I am using standard memcpy function which declared in string.h file thus:
extern void * memcpy(void *, const void *, size_t);
Case 1 : My code is compiled without any error or warnings.
const uint8_t *buff = (uint8_t*)Getbuff();
uint8_t data[3] = {0};
memcpy((void*)data,(const void*)(buff+2),3U);
After checking MISRA C:2012 I am getting following MISRA error:
performing pointer arithmetic via addition [MISRA 2012 Rule 18.4, advisory]
memcpy((void*)data,(const void*)(buff+2),3U);
Case 2 : If I fix MISRA error in Case 1 thus:
const uint8_t *buff = (uint8_t*)Getbuff();
uint8_t data[3] = {0};
memcpy((void*)data,(const void*)(buff[2]),3U);
I am getting compile time warning and a different MISRA error.
Compile time warning :
cast to pointer from integer of different size
MISRA error:
explicit cast from
'const UINT8'
(aka'const unsigned char'
) to'const void *'
[MISRA 2012 Rule 11.6, required]memcpy((void*)data,(const void*)(buffer[2]),3U);
Just;
memcpy( data, &buff[2], 3u ) ;
Both the pointer arithmetic and casts are unnecessary and contrary to MISRA rules.
To cast to a void*
rather misunderstands the purpose of a void-pointer, and casting in general can suppress essential warnings that the compiler might otherwise issue. The resulting de-clutter makes the code much easier to read and MISRA compliant.

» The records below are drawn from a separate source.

First-principles data

Task: estimate the r²SCAN result for LiRuO2 [Pnnm].
Answer: permittivity at 633 nm (ε1) 5.0 and permittivity at 633 nm (ε2) 9.4

Task: estimate the r²SCAN result for La3Ir2Si2 [Cmcm].
Answer: permittivity at 633 nm (ε1) 3.9 and permittivity at 633 nm (ε2) 16

Q: What does r²SCAN give for Mg3Ir2Si [Fd-3m]?
A: The permittivity at 633 nm (ε1) is 7.2 and the permittivity at 633 nm (ε2) is 21.

Q: What does r2SCAN+rVV10 give for La6Sn2ON [Fm-3m]?
A: The permittivity at 633 nm (ε1) is 1.9 and the permittivity at 633 nm (ε2) is 14.

Q: What does r²SCAN give for Hf2PdAl2 [P4/mbm]?
A: The permittivity at 633 nm (ε1) is 5.1 and the permittivity at 633 nm (ε2) is 24.

Q: What does r²SCAN give for Zr3NiIr2Zn2Al [Amm2]?
A: The permittivity at 633 nm (ε1) is 5.1 and the permittivity at 633 nm (ε2) is 24.

Q: What does r²SCAN give for Pd4Ag3 [I4/mmm]?
A: The permittivity at 633 nm (ε1) is -9.1 and the permittivity at 633 nm (ε2) is 17.

Task: estimate the r²SCAN result for Y3Al2Si4 [C2/m].
Answer: permittivity at 633 nm (ε1) -7.4 and permittivity at 633 nm (ε2) 23

Q: What does r²SCAN give for Ta2Nb3Ru3 [R3m]?
A: The permittivity at 633 nm (ε1) is 6.3 and the permittivity at 633 nm (ε2) is 42.

Task: estimate the r²SCAN result for RhPd6Pt [P4/mmm].
Answer: permittivity at 633 nm (ε1) -20 and permittivity at 633 nm (ε2) 22

Q: What does r²SCAN give for NbCrB2 [Amm2]?
A: The permittivity at 633 nm (ε1) is 6.7 and the permittivity at 633 nm (ε2) is 20.

Q: What does r²SCAN give for La2InSi2 [Pbam]?
A: The permittivity at 633 nm (ε1) is 2.7 and the permittivity at 633 nm (ε2) is 25.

DFT results

At the r²SCAN level, GaAlO3 (space group R3c, no. 161) shows a magnetic moment per atom of 0.0 μ_B/atom.

According to r²SCAN, CaSn3F12 (space group P-1) has a magnetic moment per atom of 0.0 μ_B/atom.

At the r²SCAN level, BaCu9Ge4 (space group I4/mcm, no. 140) shows a magnetic moment per atom of 0.0 μ_B/atom.

According to r²SCAN+rVV10, SbB3N3F3 (space group P1, no. 1) has a magnetic moment per atom of 0.0 μ_B/atom.

At the r²SCAN+rVV10 level, CdGe3S4 (space group R-3m, no. 166) shows a magnetic moment per atom of 0.0 μ_B/atom.

According to r²SCAN, BaLaMgNbO6 (space group R3) has a magnetic moment per atom of 0.0 μ_B/atom.

According to rev-vdW-DF2, MgCo2Ga4Ge (space group P2) has a magnetic moment per atom of 0.0 μ_B/atom.

At the r²SCAN level, Ni2Pd5Al8 (space group R-3m, no. 166) shows a magnetic moment per atom of 0.0 μ_B/atom.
Task: estimate the r2SCAN+rVV10 result for NaEu2InS4 [I-42m].
Answer: volume 22 Å³ per atom

Task: estimate the PBE result for GaMo5Li2 [I4/mmm].
Answer: volume 15 Å³ per atom

Q: What does HSE06+D3 give for FeNiCuTl2S4 [P4_222]?
A: The volume is 22 Å³ per atom.

Task: estimate the r2SCAN result for MgHfO3 [R3c].
Answer: volume 11 Å³ per atom

Q: What does r2SCAN give for BePtPd [Cmcm]?
A: The volume is 13 Å³ per atom.

Q: What does r2SCAN give for K2NaNbO6 [P2_1]?
A: The volume is 16 Å³ per atom.

Task: estimate the r2SCAN result for Fe4CaS2 [P4_2/mnm].
Answer: volume 14 Å³ per atom

Task: estimate the r2SCAN result for SrZnC2N4 [I-42d].
Answer: volume 14 Å³ per atom

Task: estimate the r2SCAN result for MgCs2I2Cl4 [P4/mmm].
Answer: volume 39 Å³ per atom

Q: What does r2SCAN give for BeYNaF6 [P-6]?
A: The volume is 12 Å³ per atom.

Task: estimate the PBE result for AlScLa2O6 [Fm-3m].
Answer: volume 12 Å³ per atom

Q: What does r2SCAN+rVV10 give for LiNbCl6 (lithium hexachloroniobate) [R-3]?
A: The volume is 23 Å³ per atom.

Task: estimate the r2SCAN result for AgRuMg2 [Fm-3m].
Answer: volume 16 Å³ per atom

Task: estimate the r2SCAN result for Ru4Cu3O12 [Im-3] (no spin).
Answer: volume 10 Å³ per atom

Task: estimate the r2SCAN result for Rb2AgC2N2 [P-1].
Answer: volume 32 Å³ per atom

Task: estimate the LAK result for Na2KP [Pmmn].
Answer: volume 27 Å³ per atom

Task: estimate the r2SCAN+U result for Mn7BiO12 [Cm].
Answer: volume 10 Å³ per atom

Task: estimate the PBE result for FeCaSi [P4/nmm].
Answer: volume 19 Å³ per atom

Q: What does r2SCAN+rVV10 give for tetragonal cobalt monoselenide [P4/nmm]?
A: The volume is 18 Å³ per atom.
Experiment gives CoSe (P63/mmc) a volume of 15.12 Å³/atom (diffraction).

Task: estimate the r2SCAN+rVV10 result for TaAgCl7 [C2/m].
Answer: volume 26 Å³ per atom

Task: estimate the HSE06 result for sulvanite-type copper niobium sulfide [P-43m].
Answer: volume 22 Å³ per atom
When it is measured, the volume is 20.80 Å³/atom (294 K, diffraction).

Q: What does r2SCAN+U give for V2Li3O5 [C2/m]?
A: The volume is 9 Å³ per atom.

Task: estimate the r2SCAN result for Na3OI [P63/mmc].
Answer: volume 25 Å³ per atom

Q: What does r2SCAN+rVV10 give for AlCuP2Se6 [R3]?
A: The volume is 23 Å³ per atom.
Computed values

SrVBi2 (I4/mmm), -1.5% biaxial strain in the (001) plane; PBEsol; volume: 28.6 Å³/atom
ordered Sn0.4Si0.6C (R3m), +1% biaxial strain in the (10-10) plane; MACE-MPA-0 (machine-learned potential); volume: 13.0 Å³/atom
Zr2NbCN2 (Cm), Cm order with 67% unlike pairs; r2SCAN; volume: 12.8 Å³/atom
rubidium gold selenide RbAu3Se2 (P-3m1); WC; volume: 27.9 Å³/atom [measured: volume = 28.17 Å³/atom (diffraction)]
ordered Ba0.5Sr0.5NbO3 (P4/mmm), -1.5% biaxial strain in the (001) plane; PBEsol; volume: 13.0 Å³/atom
cubic perovskite BaZrO3, -1.6% uniaxial strain along [110]; PBEsol; volume: 14.6 Å³/atom [measured: unstrained BaZrO3 (Pm-3m): volume = 14.73 Å³/atom (diffraction)]
yttrium gallium oxide Y3GaO6 (Cmc21), -0.5% uniaxial strain along [001]; PBEsol; volume: 13.0 Å³/atom
Cs4BiNbBr12 (R-3m); PET-OMat-S (machine-learned potential); volume: 41.9 Å³/atom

Your second case was also semantically incorrect, and would not have resulted in correct behaviour - warnings are not always just warnings; often they indicate semantic errors. For the compiler "error" just means "cannot be compiled" (syntactic error); a semantic error is one where the code does not do what was intended.